NServiceBus Pub/Sub Distributor/Worker Scenario Too Slow

Question 1

If you're scaling out with NServiceBus master/worker nodes on one server, then trying to measure performance is meaningless. One process with multiple threads will always do better than a distributor and multiple worker nodes on the same machine because the distributor will become a bottleneck while everything is competing for the same compute resources.

If the workers are moved to separate servers, it becomes a completely different story. The distributor is very efficient at doling out messages if that's the only thing happening on the server.

Give it a try with multiple servers and see what happens.

Question 2

Rather than have a dummy handler that does nothing, can you simulate actual processing by adding in some sleep time, say 5 seconds. And then compare the results of having a subscriber and through the distributor?
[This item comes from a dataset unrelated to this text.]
Relaxed structures: P42/nmc HfO2(100) on Imma Zn2SnO4(100) [spinel (110)]

3 cells of HfO2(100) on 1 of Zn2SnO4(100), with [011] along [010]; the film is strained by +0.2% and −2.1% in the plane and +0.7% along its normal. The learned potential PET-MAD placed the film on the substrate, for up to three pairs of terminations. DFT then relaxed up to 6 Å on each side of the interface, with the rest of the substrate held and the rest of the film rigid, and the same atoms of each slab alone.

Scaling out (with or without a distributor) is only useful for where the work being done by a single machine takes time and therefore more computing resources helps. To help with this, monitor the CriticalTime performance counter on the endpoint and when you have the need, add in the distributor. Scaling out using the distributor when needed is made easy by not having to change code, just starting the same endpoint in distributor and worker profiles.

Question 3

The whole chain is transactional. You are paying heavy for this. Increasing the workload across machines will really not increase performance when you do not have very fast disk storage with write through caching to speed up transactional writes.

When you have your poc scaled out to several servers just try to mark a messages as 'Express' which does not do transactional writes in the queue and disable MSDTC on the bus instance to see what kind of performance is possible without transactions. This is not really usable for production unless you know where this is not mandatory or what is capable when you have a architecture which does not require DTC.